I have recently started using MongoDB for a very demanding task. Storing all Forex pair ticks (e.g. every change in bid/ask prices). I know there are frameworks designed for this task (e.g. kdb+), but since I wanted to avoid the learning curve. Besides I already use Spring Data in my project and it works with a minimal number of changes for Mongo.

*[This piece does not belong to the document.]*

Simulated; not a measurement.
{"formula": "Ca2PtSi2", "space_group": "C2/m", "property": "optical response and colour of a metal", "method": {"name": "r²SCAN", "program": "dft", "known_error": "In our tests on 21 metals, its reflectance near 633 nm missed the measured one by 4 percentage points in the median, but by 19 to 28 in copper, TiN and AuAl₂, and in an earlier test by 38 in VN."}, "notes": ["The spectrum is that of independent particles, without local fields or spin–orbit coupling. The free electrons' damping isn't calculated, but taken as 0.1 eV. The transitions between bands are smeared by 0.1 eV, and their lifetimes, which would smooth peaks and dips, are left out.", "A reflectance is a flat surface's at normal incidence, and the colour is that of its mirror reflection in daylight. They and ε are means over polarisations. The film is free-standing and has that mean ε, and the sunlight is AM1.5G. The sphere is far smaller than the wavelength, and a value for a range is a mean over photon energy.", "The lowest plasmon is taken as the first energy at which ε₁ rises through zero with an ε₂ under 2, or under 5 if that zero is sharp. The strongest peak of energy loss can lie far higher. Over 8 eV ε₁ often grazes zero, so the plasmon can be many eV wide, and another zero could have counted. Its energy hasn't been tested against measurement."], "caution": "The crystal's structure or ground state is in some doubt; see the notes after the results.", "structure": {"cell": {"a": 11.377, "b": 4.312, "c": 8.922, "beta": 107.79}, "sites": [["Ca", "4i", 0.1064, 0, 0.3934], ["Ca", "4i", 0.1403, 0, 0.9984], ["Pt", "4i", 0.2337, 0, 0.7352], ["Si", "4i", 0.3721, 0, 0.2857], ["Si", "4i", 0.4601, 0, 0.8487]], "relaxed_in": "r²SCAN", "starting_structure": "a calculated one from the Alexandria database"}, "values": {"unscreened_plasma_energy_of_free_electrons_eV": 3.25, "least_unscreened_plasma_energy_over_polarisations_eV": 1.87, "polarisation_of_plasmon_and_onset": "in the direction in which the crystal conducts best", "lowest_plasmon_eV": 14.28, "interband_onset_eV": null, "reflectance_percent": {"450 nm": 36, "550 nm": 46, "633 nm": 50, "650 nm": 50}, "permittivity_at_633_nm": {"ε1": -0.65, "ε2": 14}, "interband_ε2": {"0.5 eV": 44, "0.75 eV": 38, "1 eV": 29, "1.25 eV": 22, "1.5 eV": 15, "2 eV": 14, "3 eV": 9.0, "5 eV": 6.4}, "plasmonic_quality_−ε1/ε2_at_633_nm": 0.04, "colour_CIELAB": {"L*": 74, "a*": 0, "b*": 11, "C*": 11}, "sunlight_absorbed_by_an_opaque_piece_percent": 48, "daylight_through_a_10_nm_film_percent": 37, "width_of_hyperbolic_range_eV": 0.0, "absorption_of_a_small_sphere_in_water_um2_per_um3": {"400 to 700 nm": 22, "700 to 1350 nm": 7.3}, "mean_interband_ε2_from_800_to_2500_nm": 29}, "ground_state": {"method": "r²SCAN", "program": "dft", "energy_above_hull_meV_per_atom": 100, "magnetic_order": "none"}, "notes_on_the_results": {"notes": ["The free electrons' plasma energy is 3.25 eV (4.0 along b, 3.5 at 10° from a and 1.9 nearly perpendicular to the ab plane). The plasmon is given for light polarised in the direction in which the crystal conducts best. That polarisation's ε₁ first rises through zero at 2.48 eV, but with an ε₂ of 7.3 that is too damped to count as a plasmon. The lowest zero that is sharp, or has little loss, is the plasmon at 14.28 eV.", "For light polarised in the direction in which the crystal conducts best, the ε₂ of the transitions between bands is already over 1 at 0.3 eV, the lowest energy that is looked at, so no onset is given. A clear window, in which it stays under 1 just above the plasmon, is looked for only where the plasmon lies under 5 eV.", "At 633 nm, by axis, ε is −4.2 + 15i at 4° from a, −1.6 + 11i along b and 3.8 + 17i nearly perpendicular to the ab plane. Depending on the polarisation, the reflectance runs from 47 to 55%, a contrast of 8 points.", "The absorption of a small sphere of it in water has no strong, clear peak between 0.5 and 5 eV, but rises to 71 μm² per μm³ by 5 eV. The sphere's plasmon needs ε₁ near −3.5 and a small ε₂.", "From 0.3 eV, the lowest energy that is looked at, to 2.17 eV, ε₁ is negative for one polarisation and positive for another, and that is the widest of several such stretches. But to count as hyperbolic it has to be larger in size than ε₂ in both, and no such range is 0.05 eV wide. Within that stretch it comes nearest at 1.57 eV, where ε is −6.2 + 16i along a and 4.5 + 12i perpendicular to the ab plane.", "The remaining notes are on the crystal's structure and ground state.", "Another structure of this formula, one from OQMD in space group C2/m too but with its atoms arranged differently, lies 66 meV per atom below the crystal."]}, "run_times": {"this_property": ["r²SCAN single point with independent-particle optics (10 atoms, 300 k-points, 137 bands, k·p interpolation between the k-points): 58 s on 16 vCPUs (Intel Xeon)."]}}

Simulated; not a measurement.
{"formula": "Ce2Ni3OsSi4", "space_group": "P-4m2", "property": "relaxed structure and formation energy", "method": {"name": "r²SCAN", "program": "dft", "known_error": "On alloys and other crystals with few anions or none in our tests, it missed measured formation enthalpies by 0.05 eV per atom and volumes by 1.5% on average. Its competing phases and elements may have used any of our builds. Put on one zero, their energies agreed within 0.13 meV per atom in nine of ten, but about one magnetic run in fifty ended in another state."}, "notes": ["A learned potential took the relaxation's first steps, and DFT finished it. No distortion of lower symmetry was looked for, except any that an order of spins or orbitals brings, so the crystal may be unstable against one.", "The values with spin–orbit coupling rest on a further run, with no atom moved and the spins started along c. All the others leave it out.", "The hull is built from a list of measured and predicted phases of these elements, in the same method. Most of those were relaxed by a learned potential and then loosely by DFT, which in a few left the potential's cell as it was.", "In our tests the cohesive energies of 22 transition metals missed by 0.4 eV per atom on average, and a compound carries its elements' errors in proportion.", "The states at the Fermi level are averaged over about 0.1 eV.", "A label such as Ni1 counts that element's sites, in the structure's order.", "The formation energy is relative to fcc Ce, ferromagnetic fcc Ni, hcp Os and diamond Si.", "Our list of phases has no other structure of this formula, so none was compared.", "r²SCAN leaves the 4f electron of trivalent Ce at the Fermi level, which can make an insulator a metal. A partly filled 4f shell has several states in r²SCAN, and a calculation can end in one that is up to 0.1 eV per atom above the lowest.", "r²SCAN can give a metal moments that are too large, or that the real one lacks, and can choose the wrong order.", "The moment on Ce is the spin alone, without the orbital moment, which opposes the spin and is usually larger."], "structure": {"cell": {"a": 4.02, "c": 9.672}, "sites": [["Ce", "2g", 0, 0.5, 0.257], ["Ni", "1a", 0, 0, 0], ["Ni", "2g", 0, 0.5, 0.6211], ["Os", "1b", 0.5, 0.5, 0], ["Si", "1c", 0.5, 0.5, 0.5], ["Si", "1d", 0, 0, 0.5], ["Si", "2g", 0, 0.5, 0.8667]], "relaxed_in": "r²SCAN", "before_relaxation": {"source": "a calculated one from the Alexandria database", "space_group": "P-4m2", "cell": {"a": 4.029, "c": 9.696}, "sites": [["Ce", "2g", 0, 0.5, 0.2555], ["Ni", "1a", 0, 0, 0], ["Ni", "2g", 0, 0.5, 0.6212], ["Os", "1b", 0.5, 0.5, 0], ["Si", "1c", 0.5, 0.5, 0.5], ["Si", "1d", 0, 0, 0.5], ["Si", "2g", 0, 0.5, 0.8648]]}}, "values": {"formation_energy_eV_per_atom": -0.816, "energy_above_hull_meV_per_atom": 0, "cohesive_energy_eV_per_atom": 5.69, "band_gap_eV": 0.0, "states_at_fermi_level_per_eV_per_atom": 0.49, "unenhanced_sommerfeld_coefficient_mJ_per_K2_per_mol_of_atoms": 1.16, "density_g_per_cm3": 8.06, "volume_Å3_per_atom": 15.63, "magnetic_order": "antiferromagnetic", "kind_of_order_is_decided_in_this_method": true, "net_moment_μB_per_formula_unit": 0.0, "formation_energy_with_spin_orbit_eV_per_atom": -0.817, "band_gap_with_spin_orbit_eV": 0.0, "states_at_fermi_level_with_spin_orbit_per_eV_per_atom": 0.53, "dimensions_of_bonding": 3, "is_polar": false, "nearest_neighbours_Å": {"Ni–Si": 2.33, "Os–Si": 2.39, "Ce–Ni": 3.08}, "neighbours": {"Ce": "6 Ni (4 at 3.08 and 2 at 3.20 Å), 8 Si (4 at 3.08 and 4 at 3.09 Å) and 2 Os at 3.20 Å", "Ni1": "4 Si at 2.39 Å, 4 Os at 2.84 Å and 4 Ce at 3.20 Å", "Ni2": "5 Si (4 at 2.33 and 1 at 2.38 Å) and 4 Ce at 3.08 Å", "Os": "4 Si at 2.39 Å, 4 Ni at 2.84 Å and 4 Ce at 3.20 Å", "Si1 and Si2": "4 Ni at 2.33 Å, 4 Si at 2.84 Å and 4 Ce at 3.09 Å", "Si3": "3 Ni (1 at 2.38 and 2 at 2.39 Å), 2 Os at 2.39 Å and 4 Ce at 3.08 Å"}, "shortest_distances_of_other_pairs_Å": {"Ni–Ni": 3.68}, "lowest_mixture_of_other_formulas": [{"formula": "CeNi2Si2", "space_group": "P4/nmm", "share_of_atoms": 0.75, "formation_energy_eV_per_atom": -0.823, "structure_is_by_analogy": true}, {"formula": "CeOs2Si2", "space_group": "I4/mmm", "share_of_atoms": 0.25, "formation_energy_eV_per_atom": -0.775, "structure_is_from": "the Materials Project"}], "energy_above_that_mixture_meV_per_atom": -5}, "notes_on_the_results": {"notes": ["The CeNi₂Si₂ in the mixture lies 16 meV per atom below a measured form, which is in space group I4/mmm (COD 1526699).", "The relaxed crystal is itself among the listed phases, one from Alexandria."]}, "run_times": {"relaxation_and_ground_state": ["The learned potential PET-OMat, first guess at the structure, which DFT may not use (10 atoms): 16 s on 4 vCPUs (Intel Xeon).", "r²SCAN single point, 7 runs: from 12 s (10 atoms, 196 k-points, light settings) to 46 s (20 atoms, 98 k-points, spin-polarised, light settings) on 4 vCPUs (Intel Xeon), summing to 3.1 min.", "r²SCAN single point, 9 runs (spin-polarised): from 31 s (20 atoms, 108 k-points, light settings) to 2.1 min (40 atoms, 144 k-points) on 16 vCPUs (Intel Xeon), summing to 8.4 min.", "r²SCAN relaxation, 2 runs (spin-polarised): 31 s (10 atoms, 256 k-points, 5 steps) and 90 s (40 atoms, 64 k-points, 4 steps) on 16 vCPUs (Intel Xeon).", "r²SCAN single point with band energies (40 atoms, 144 k-points, bands at 58 k-points, spin-polarised): 3.9 min on 16 vCPUs (Intel Xeon).", "r²SCAN single point with density of states (40 atoms, 32 k-points, 256-point k-mesh for the density of states, spin-polarised): 2.3 min on 16 vCPUs (Intel Xeon).", "r²SCAN+SOC single point with density of states (40 atoms, 32 k-points, 256-point k-mesh for the density of states): 4.6 min on 16 vCPUs (Intel Xeon).", "Together these used 5.9 vCPU-hours."]}}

In Mongo I have a collection with more than 3.5 billion records (and growing) and I want to find the latest date for each pair. I tried using the aggregation framework of Mongo, but it doesn’t seem to use the indexes and takes ages (didn’t finish after one day).
Relational Structure
In relational DB the table structure would look something like:
id | pair | dateTime | bid | ask |
1 | EUR/USD | 2015-04-03 21:32:31.456 | 1.14141 | 1.14142 |
... | | ... | ... | ... |
Then you would have to run the following query:
SELECT t.pair, MAX(t.dateTime)
FROM tick_data t
GROUP by t.pair;
MongoDB Aggregation Framework
In MongoDB the document structure is the same. I am a very very novice user of Mongo, but I gather we could use the aggregation framework for this query:
db.tick_data.aggregate(
{$group:{_id:"pair", "maxValue": {$max:"dateTime"}}}
);
However, this takes ages, even though I have used a composite index on pair and dateTime.
Very Fast Result Using MongoShell
I tried using a sort of iterative approach using MongoShell:
db.tick_data.distinct( "pair" ).forEach(function(per_pair) {
var lastTickPerPair = db.tick_data.find({ "pair": per_pair }).sort({"dateTime": -1}).limit(1);
var lastTickOfPair = lastTickPerPair.hasNext() ? lastTickPerPair.next() : null;
print( "pair: " + lastTickOfPair.pair + ", dateTime:" + lastTickOfPair.dateTime);
}
);
This approach seems to use the composite index on pair and dateTime I defined and the results are lightning fast (for 3.5 billion records).
Maybe there are other ways, but after some digging around I couldn’t find any other method that would use indexes.